Boys of Blur
N. D. Wilson
My rating: ★★
ISBN: 978-0449816738
Publisher: Random House
Date of publication: April 8, 2014
Age: Grades 5 - 7
Genre: Horror
Themes: football, folklore, family, courage
Charlie has just moved to Taper, Florida—a small town isolated by everglades and swamps, and covered in sugarcane. It breeds the fastest runners and football players in the state, boys that chase muck rabbits in the fields when the cane is being burned and harvested. But it also breeds a dark secret, growing under the ancient mounds and roaming the cane at night. Together with his cousin, Charlie will hunt the secret and try to save those he loves.

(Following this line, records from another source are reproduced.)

Simulation summary

aqueous oxidation of the Si-H bond of Si(SiH3)(CH3)(OH)-H (a cluster model of silicon with carbon) by HO2⁻, microsolvated by 3 additional H2O, c(etchant) = 1 mol/L, oxidation in multiple steps
functional: ωB97M-V/C-PCM//B3LYP-D4
remark: this method missed its lab check
ΔG of the reactant complex vs. separated reactants (25 °C): -10.2 kJ mol⁻¹
relative Gibbs energy of the intermediate adduct (25 °C, separated reactants taken as zero): 7.8 kJ mol⁻¹
Gibbs free energy of TS2 (H–O formation, Si–H and O–O cleavage, H transfer) relative to the separated reactants at 25 °C: 50.8 kJ mol⁻¹
Gibbs free energy of the product complex relative to the separated reactants at 25 °C: -442.6 kJ mol⁻¹

aqueous Si-Si bond oxidation reaction SiF3-Si(SiH3)3 + H2O2 (cluster model of silicon), microsolvated by 3 additional H2O, c(etchant) = 1 mol/L, oxidation in multiple steps
functional: ωB97M-V/C-PCM//B3LYP-D4
remark: this method missed its lab check
ΔG of the reactant complex vs. separated reactants (25 °C): 31.2 kJ mol⁻¹
Gibbs free energy of the first transition state (Si-O bond formation and H transfer) relative to the separated reactants at 25 °C: 43.3 kJ mol⁻¹
relative Gibbs energy of the intermediate adduct (25 °C, separated reactants taken as zero): 41.4 kJ mol⁻¹
Gibbs energy at 25 °C of the second activated complex (formation of Si–O, scission of Si–Si and O–O, transfer of hydrogen) taking the separated reactants as zero: 68.1 kJ mol⁻¹
Gibbs free energy of the product complex relative to the separated reactants at 25 °C: -477.8 kJ mol⁻¹

aqueous-phase Si–C bond cleavage by H2O in a Si(OSiH3)3-CH3 cluster model of low-k organosilicate glass, neat H₂O, associative path, 3 added explicit H₂O
functional: ωB97M-V/C-PCM//B3LYP-D4
remark: this method missed its lab check
ΔG of the reactant complex vs. separated reactants (25 °C): 31.0 kJ mol⁻¹
free energy of TS1 with respect to the isolated reactants at 25 °C (Si–O formation with 2 H transfers): 125.4 kJ mol⁻¹
Gibbs free energy of TS2 (Si–C bond cleavage with H transfer) relative to the separated reactants at 25 °C: 213.2 kJ mol⁻¹
Gibbs free energy of the product complex relative to the separated reactants at 25 °C: -64.4 kJ mol⁻¹

Si–C bond cleavage in the SiC or SiCO cluster model Si(CH2SiH3)2(OH)-CH2SiH3 by F⁻ in aqueous solution, 1 M etchant, 3 more waters treated explicitly, associative channel
functional: PBE0-D3(BJ)/SMD//B3LYP-D4
remark: this method missed its lab check
ΔG of the reactant complex vs. separated reactants (25 °C): 19.7 kJ mol⁻¹
relative Gibbs energy of the intermediate adduct (25 °C, separated reactants taken as zero): 71.8 kJ mol⁻¹
Gibbs free energy of TS2 (Si–C bond cleavage with H transfer) relative to the separated reactants at 25 °C: 150.2 kJ mol⁻¹
Gibbs free energy of the product complex relative to the separated reactants at 25 °C: -35.2 kJ mol⁻¹

Si(NHSiH3)(NH2)2-NHSiH3 + H3PO4 reaction in water (Si–N bond breaking, silicon nitride cluster model), 1 M etchant, 3 more waters treated explicitly, associative channel
functional: ωB97M-V/SMD//B3LYP-D4
remark: this method missed its lab check
ΔG of the reactant complex vs. separated reactants (25 °C): -4.9 kJ mol⁻¹
Gibbs free energy of the first transition state (Si-O bond formation) relative to the separated reactants at 25 °C: 11.7 kJ mol⁻¹
relative free energy ΔG of the adduct IM1 at 25 °C (separated reactants taken as zero): -28.5 kJ mol⁻¹
TS2 free energy vs. free reactants (2 H transfers, 25 °C): -2.4 kJ mol⁻¹
ΔG(separated reactants → adduct Int2) at 25 °C: -33.3 kJ mol⁻¹
relative Gibbs energy of TS3 (Si-N scission, 25 °C, separated reactants = 0): -20.2 kJ mol⁻¹

aqueous cleavage of the B-O bond of B(OH)2-OSi(OH)3 (a cluster model of borosilicate glass) by NH2OH (by its O), 1 M etchant, 3 more waters treated explicitly, associative channel
functional: LC-ωPBE-D3(BJ)/SMD//B3LYP-D4
remark: this method missed its lab check
ΔG of the reactant complex vs. separated reactants (25 °C): 16.2 kJ mol⁻¹
Gibbs free energy of the first transition state (B-O bond formation) relative to the separated reactants at 25 °C: 39.8 kJ mol⁻¹
relative free energy ΔG of the adduct IM1 at 25 °C (separated reactants taken as zero): 0.1 kJ mol⁻¹
ΔG‡(TS2, H transfer) measured from the separated reactants at 25 °C: 46.2 kJ mol⁻¹
ΔG(separated reactants → adduct Int2) at 25 °C: 47.3 kJ mol⁻¹
relative Gibbs energy of TS3 (B-O scission, 25 °C, separated reactants = 0): 52.3 kJ mol⁻¹

H2SO4-assisted hydrolysis of the Si–O bond in Si(CH3)3-OSiH3 (a low-k organosilicate cluster model) in aqueous solution, 3 additional explicit water molecules, 1 M preassociated etchant, associative pathway
functional: ωB97M-V/SMD//B3LYP-D4
remark: this method missed its lab check
ΔG of the reactant complex vs. separated reactants (25 °C): 25.5 kJ mol⁻¹
Gibbs free energy of the first transition state (Si-O bond formation and H transfer) relative to the separated reactants at 25 °C: 87.3 kJ mol⁻¹
relative Gibbs energy of the intermediate adduct (25 °C, separated reactants taken as zero): 81.5 kJ mol⁻¹
ΔG(separated reactants → TS2) for Si–O bond cleavage with transfer of hydrogen at 25 °C: 82.3 kJ mol⁻¹
Gibbs free energy of the product complex relative to the separated reactants at 25 °C: 36.2 kJ mol⁻¹

Computed values

HISS gives the (010) surface of Mg5Rh6Bi [Cmmm] (13.2 Å film) (remark: doubtful: it includes the strain energy of another functional's geometry) a surface energy of 1.81 J/m². MACE-MPA-0 (machine-learned potential) gives As at the Sn position (As(Sn)) (4-fold site) in La2Rh4GaSn3 [C222] (1 out of 9) a substitution energy of -0.86 eV. GGA-PBEsol predicts that Cl at the I position (Cl(I)) (site 3 of 3) in Ba4PI5 [P-1] (1 out of 15) has a substitution energy of -0.90 eV. HSE gives CsHSe [P21/m] a shortest distance between two atoms of 1.469 Å. r²SCAN+SOC predicts that a neutral N vacancy (V(N)) in SrRh2B2N [I4/mmm] (relative to the pure elements, supercell of 30 atoms) has a formation energy of 1.54 eV. HSE predicts that a neutral Ge-on-Si antisite defect (Ge(Si)) in ordered LaRh2Ge1.5Si0.5 [P-4m2] (relative to the pure elements, supercell of 40 atoms) (remark: doubtful: it includes the strain energy of another functional's geometry) has a formation energy of 0.22 eV. HSE gives magnesium acetylide [C2/m] a volume of 12.1 Å³ per atom. EV93 gives the (010) MgPt2Si2 surface [C2/m] (film thickness 6.8 Å) a work function of 4.12 eV. r²SCAN+D3(BJ)-ATM gives the (001) surface of Al2VO5 [Cmcm] (14.3 Å film) a magnetic moment of 0.12 μB per atom. AM05 gives Au substituting for Hg in Mg2CdHgSe4 [I-42m] (1 in 4) (remark: doubtful: it includes the strain energy of another functional's geometry) a substitution energy of 1.44 eV. r²SCAN predicts that V12Ga2NiPd [Fm-3] has a magnetic moment of 0.32 μB per atom. r²SCAN gives a neutral Mg vacancy (V(Mg)) (next to 8 Mg, 2 Sr and 2 Zn) in SrMg4Zn [Pmma] (calculated in a cell of 24 atoms) a mean outward shift of the defect site's first shell of neighbours of -0.016 Å and a largest shift of a host atom of 0.144 Å. M06-SX predicts that Si2CN4 [Aea2] has a calculated widest gap near the Fermi level of 6.335 eV and a calculated gap between filled and empty levels of 6.335 eV. r²SCAN predicts that the (100) Rb2NbO3F surface [I4mm] (film thickness 6.0 Å) has an ionization energy of 4.18 eV. optB88-vdW gives a slab model of the (110) surface of Zr2TiCu (approximately 11 Å thick, with Ag on the outermost Cu sites) a work function of 4.17 eV. PBEsol+DMFT gives Zn substituting for Mg in MgMnSn [P4/nmm] (1 in 8) a largest lasting moment of a d shell in the paramagnet of 3.442 μB and a largest instantaneous moment of a d shell of 3.595 μB. HSE gives the (100) SrMgZnGe2 surface [I-4m2] (film thickness 10.9 Å) a work function of 3.52 eV. GGA-PBEsol predicts that a neutral Ti vacancy in YTi2Rh2 [I4/mmm] (25-atom cell) has a density of states within about 0.4 eV of the Fermi level of 0.925 states/eV per atom. GGA-PBEsol predicts that a neutral Zn-on-Cr antisite defect (Zn(Cr)) in BaZnCr2O8 [R-3] (relative to the pure elements, supercell of 36 atoms) has a formation energy of 9.90 eV. r²SCAN+D3(BJ) predicts that V4GaC3 [P63/mmc] has a density of states within about 0.4 eV of the Fermi level of 0.401 states/eV per atom. HSEsol predicts that Ta2CrCo [P4/mmm] has a calculated band gap of 0.00 eV. HSE gives the (101) surface of V5Si3 [I4/mcm] (10.4 Å film) (remark: doubtful: it includes the strain energy of another functional's geometry) a surface energy of 2.48 J/m². HSE predicts that Au at the Cu position (Au(Cu)) in CuAsO4 [I-4] (1 out of 4) (remark: doubtful) has a calculated widest gap near the Fermi level of 2.188 eV. BLYP predicts that neutral interstitial Si (Si(i)) in Co3Al3Si [R-3m] (relative to the pure elements, supercell of 28 atoms) (remark: doubtful: it includes the strain energy of another functional's geometry) has a formation energy of 1.09 eV.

* Al$_{2}$Zr$_{5}$C$_{3}$ [R$\bar{3}$m], (0001) surface plane: RPBE (remark: on the Zr side of (0001), nearest to Zr) activation barrier E$_{a}$ for dissociating gaseous H$_{2}$ on the surface, calculated with the RPBE functional 0.184 eV, RPBE transition-state energy for H$_{2}$ dissociation 0.18 eV
* Ti5CN4 [R-3m], (10-110) surface: RPBE (remark: on (1 0 −1 10), next to C and Ti) activation barrier E$_{a}$ for dissociating gaseous H$_{2}$ on the surface, calculated with the RPBE functional 0.78 eV, RPBE transition-state energy for H$_{2}$ dissociation 0.78 eV, final-state energy E$_{FS}$ for H$_{2}$ dissociation (adjacent fragments, RPBE) 0.70 eV
* La$_{4}$SbTe$_{3}$ [I4/mmm], (100) surface plane: RPBE (remark: on (100), next to La) activation barrier E$_{a}$ for dissociating gaseous H$_{2}$ on the surface, calculated with the RPBE functional 1.208 eV, RPBE transition-state energy for H$_{2}$ dissociation 1.21 eV, final-state energy E$_{FS}$ for H$_{2}$ dissociation (adjacent fragments, RPBE) 0.76 eV
* Ti$_{3}$CSb [Cmcm], (010) surface plane: RPBE (remark: on the first side of (010), next to Ti) activation barrier E$_{a}$ for dissociating gaseous H$_{2}$ on the surface, calculated with the RPBE functional 0.026 eV, DFT-RPBE H$_{2}$ dissociation barrier relative to the adsorbed molecule 0.17 eV, RPBE transition-state energy for H$_{2}$ dissociation 0.03 eV, final-state energy E$_{FS}$ for H$_{2}$ dissociation (adjacent fragments, RPBE) -1.09 eV
* Cu2CdGeTeSe3 [Cm], (010) surface: RPBE (remark: on (010), next to Cu) activation barrier E$_{a}$ for dissociating gaseous H$_{2}$ on the surface, calculated with the RPBE functional 1.01 eV, RPBE transition-state energy for H$_{2}$ dissociation 1.01 eV
* Nb$_{2}$BaO$_{6}$ [Pbam], (120) surface plane: RPBE (remark: on (120), next to Nb and O) activation barrier E$_{a}$ for dissociating gaseous H$_{2}$ on the surface, calculated with the RPBE functional 0.72 eV, RPBE transition-state energy for H$_{2}$ dissociation 0.72 eV, final-state energy E$_{FS}$ for H$_{2}$ dissociation (adjacent fragments, RPBE) 0.57 eV
* chalcopyrite MgSiP2 [I-42d], (110) surface: RPBE (remark: on (110), next to Mg and P) activation barrier E$_{a}$ for dissociating gaseous H$_{2}$ on the surface, calculated with the RPBE functional 0.703 eV, RPBE transition-state energy for H$_{2}$ dissociation 0.70 eV, final-state energy E$_{FS}$ for H$_{2}$ dissociation (adjacent fragments, RPBE) 0.66 eV
* PtScGe [Pnma], (101) surface plane: RPBE (remark: on (101), next to Pt and Sc) activation barrier E$_{a}$ for dissociating gaseous H$_{2}$ on the surface, calculated with the RPBE functional 0.38 eV, RPBE transition-state energy for H$_{2}$ dissociation 0.38 eV, final-state energy E$_{FS}$ for H$_{2}$ dissociation (adjacent fragments, RPBE) -0.61 eV
* ErMn2Ge2 [I4/mmm], (103) surface: RPBE (remark: on (103), next to Er and Mn) activation barrier E$_{a}$ for dissociating gaseous H$_{2}$ on the surface, calculated with the RPBE functional 1.07 eV, RPBE transition-state energy for H$_{2}$ dissociation 1.07 eV
* Ru2BeSi [Fm-3m], (110) surface: the study of a molecule's splitting in DFT (RPBE, on a path from the gas that only a learned potential relaxed) (remark: on (110)) activation barrier E$_{a}$ for dissociating gaseous H$_{2}$ on the surface, calculated with the RPBE functional 0.00 eV
* LaIrSi3 [I4mm], (100) surface: RPBE (remark: on (100), nearest to Ir) activation barrier E$_{a}$ for dissociating gaseous H$_{2}$ on the surface, calculated with the RPBE functional 0.19 eV, RPBE transition-state energy for H$_{2}$ dissociation 0.19 eV, final-state energy E$_{FS}$ for H$_{2}$ dissociation (adjacent fragments, RPBE) -0.36 eV
* Zr$_{5}$Sb$_{3}$N [P6$_{3}$/mcm], (10$\bar{1}$0) surface plane: RPBE (remark: on (10−10), nearest to Zr) activation barrier E$_{a}$ for dissociating gaseous H$_{2}$ on the surface, calculated with the RPBE functional 0.07 eV, RPBE transition-state energy for H$_{2}$ dissociation 0.07 eV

This book has popped up a few times as a possible Newbery nominee, which is why I read it. And I can see why: it combines the ancient epic of Beowulf with African American lore in an engaging way. But it also combines child abuse, race relations, the South's love of football, zombies, blended family relationships, and more. In 200 pages. Yeah. There's a lot of gaps, jumps, and confusing little twists. Not to mention I was just really blind-sided by the zombie aspect: nothing on the cover, summary, or elsewhere led me to believe it was a horror story.
The characters came off flat, probably because there just wasn't time to develop them. Charlie's tumultuous relationship with his birth father comes to a head quite suddenly and ends just as quick. His mother makes, like, two appearances, even though her son is running all over creation with zombies. There's just too much crammed into one little book. With a big dose of weird. I didn't much like it.